Consider the months of futility which await us. May will cling on (if her party allows her) for two more weeks, in which she will preside over the likely routing in the European elections and Peterborough by-election, and the agony of Donald Trump’s state visit, just the third ever by a US president. In normal times it would be unthinkable for a British prime minister to host such an important bilateral summit after she has already resigned, and the visit (which would already have been excruciating) will prove almost unendurably humiliating. These are not normal times.

May will resign on 7th June, and immediately afterwards the self-indulgent navel-gazing begins. The Tory leadership campaign will expose the party as overwhelmingly pro-Brexit. The next prime minister will likely favour a destructive departure or no-deal, because that is the preoccupation of the Tory membership. There would be no going back from that: the party would be unelectable for a generation.

In the short term, the new PM should be in place by the summer recess, and bed in until September, as May herself did in the “phoney war” of 2016. Then parliament will gather for a few weeks, before quickly breaking up again for the conference season. And so at the start of October, the PM will announce his or her brilliant new plan for Brexit, no doubt involving a comprehensive renegotiation of the backstop followed by a resounding endorsement in parliament and tropically sunlit uplands forever more. Conference will cheer its new patriot hero to the rafters.

The upshot to this is that we will not be leaving the EU on 31st October. There will simply be no time to negotiate. And so, hilariously, the first significant act of a prime minister elected to take Britain out of the EU will be to ask the EU to stay in it. If the prime minister declined to request such an extension, parliament would resurrect the Cooper bill and simply force them.

What next? The truth, of course, is that no renegotiation could ever save a new PM. The Brexit power dynamic will not change, and neither will the backstop. The EU is prepared to alter the political declaration to include commitments to a permanent customs union or membership of the single market or both. But that would be anathema to the next Tory leader.

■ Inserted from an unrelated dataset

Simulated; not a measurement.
{"formula": "Y2Pd3Ge4", "space_group": "Cmce", "property": "relaxed structure and formation energy", "method": {"name": "r²SCAN", "program": "dft", "known_error": "On alloys and other crystals with few anions or none in our tests, it missed measured formation enthalpies by 0.05 eV per atom and volumes by 1.5% on average. Its competing phases and elements may have used any of our builds. Put on one zero, their energies agreed within 0.13 meV per atom in nine of ten, but about one magnetic run in fifty ended in another state."}, "notes": ["A learned potential took the relaxation's first steps, and DFT finished it. No distortion of lower symmetry was looked for, except any that an order of spins or orbitals brings, so the crystal may be unstable against one.", "The hull is built from a list of measured and predicted phases of these elements, in the same method. Most of those were relaxed by a learned potential and then loosely by DFT, which in a few left the potential's cell as it was.", "In our tests the cohesive energies of 22 transition metals missed by 0.4 eV per atom on average, and a compound carries its elements' errors in proportion.", "The states at the Fermi level are averaged over about 0.1 eV.", "A label such as Pd1 counts that element's sites, in the structure's order.", "The formation energy is relative to hcp Y (ferromagnetic in r²SCAN, unlike the real metal; the moments lower that metal by about 40 meV per Y atom), fcc Pd (ferromagnetic in r²SCAN, unlike the real metal; the moments lower that metal by about 10 meV per Pd atom) and diamond Ge.", "Our list of phases has no other structure of this formula, so none was compared."], "values": {"formation_energy_eV_per_atom": -0.761, "energy_above_hull_meV_per_atom": 61, "cohesive_energy_eV_per_atom": 4.77, "band_gap_eV": 0.0, "states_at_fermi_level_per_eV_per_atom": 0.42, "unenhanced_sommerfeld_coefficient_mJ_per_K2_per_mol_of_atoms": 0.98, "density_g_per_cm3": 8.06, "volume_Å3_per_atom": 18.02, "magnetic_order": "none", "dimensions_of_bonding": 3, "is_polar": false, "nearest_neighbours_Å": {"Pd–Ge": 2.51, "Y–Ge": 3.02}, "neighbours": {"Y": "8 Ge at 3.02 to 3.28 Å, 7 Pd at 3.12 to 3.48 Å and 1 Y at 3.53 Å", "Pd1": "6 Ge (4 at 2.52 and 2 at 2.72 Å) and 6 Y (4 at 3.39 and 2 at 3.48 Å)", "Pd2": "5 Ge (1 at 2.51, 2 at 2.61 and 2 at 2.62 Å), 2 Pd at 2.89 Å and 4 Y (2 at 3.12 and 2 at 3.40 Å)", "Ge1": "3 Pd (1 at 2.51 and 2 at 2.52 Å), 2 Ge at 2.89 Å and 4 Y (2 at 3.02 and 2 at 3.13 Å)", "Ge2": "5 Pd (2 at 2.61, 2 at 2.62 and 1 at 2.72 Å), 4 Y (1 at 3.05, 2 at 3.12 and 1 at 3.28 Å) and 2 Ge at 3.14 Å"}, "lowest_mixture_of_other_formulas": [{"formula": "YPd2Ge2", "space_group": "I4/mmm", "share_of_atoms": 0.694, "formation_energy_eV_per_atom": -0.837, "structure_is_by_analogy": true}, {"formula": "Y2PdGe6", "space_group": "Cmce", "share_of_atoms": 0.167, "formation_energy_eV_per_atom": -0.611, "structure_is_by_analogy": true}, {"formula": "Y5Pd4Ge6", "space_group": "Immm", "share_of_atoms": 0.139, "formation_energy_eV_per_atom": -1.002, "structure_is_by_analogy": true}], "energy_above_that_mixture_meV_per_atom": 61}, "structure": {"cell": {"a": 5.775, "b": 15.001, "c": 7.487}, "sites": [["Y", "8f", 0, 0.109, 0.4106], ["Pd", "4a", 0, 0, 0], ["Pd", "8e", 0.25, 0.275, 0.25], ["Ge", "8e", 0.25, 0.4425, 0.25], ["Ge", "8f", 0, 0.1808, 0.0289]], "relaxed_in": "r²SCAN", "before_relaxation": {"source": "a calculated one from the Alexandria database", "space_group": "Cmce", "cell": {"a": 5.818, "b": 15.116, "c": 7.523}, "sites": [["Y", "8f", 0, 0.1081, 0.4102], ["Pd", "4a", 0, 0, 0], ["Pd", "8e", 0.25, 0.2741, 0.25], ["Ge", "8e", 0.25, 0.4421, 0.25], ["Ge", "8f", 0, 0.1802, 0.0288]]}}, "notes_on_the_results": {"notes": ["The relaxed crystal is itself among the listed phases, one from Alexandria.", "No lower state came from starting with parallel spins."]}, "run_times": {"relaxation_and_ground_state": ["The learned potential PET-MAD, first guess at the structure, which DFT may not use (18 atoms): 15 s on 4 vCPUs (Intel Xeon).", "r²SCAN single point, 5 runs (18 atoms): from 18 s (96 k-points, light settings) to 90 s (96 k-points, spin-polarised, light settings) on 4 vCPUs, summing to 3.8 min.", "r²SCAN relaxation, 2 runs (18 atoms, 4 steps): 39 s (120 k-points) and 51 s (320 k-points) on 4 vCPUs (Intel Xeon 6975P-C).", "r²SCAN single point with band energies (18 atoms, 160 k-points, bands at 152 k-points): 2.0 min on 4 vCPUs (Intel Xeon 6975P-C).", "Together these used 30 vCPU-minutes."]}}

The EU is, naturally, also prepared to revert to its initial backstop proposal, and limit it just to Northern Ireland. That would involve different tariffs and comprehensive customs checks between Northern Ireland and Great Britain. The PM might accept that but parliament never would. It would tear the Conservative and Unionist party apart.

When the EU approved the Brexit extension in April, European Council president Donald Tusk warned Britain “not to waste this time.” But that is all a new prime minister can do. They cannot put the current Withdrawal Agreement Bill back to parliament, because parliament has already signalled it will reject it. And so they will have to alter it. But how? If it includes the backstop, the DUP and hard-Brexit fringe will oppose it. If it doesn’t include a pledge for a referendum, the SNP, Change UK, Lib Dems and most of the Labour Party will.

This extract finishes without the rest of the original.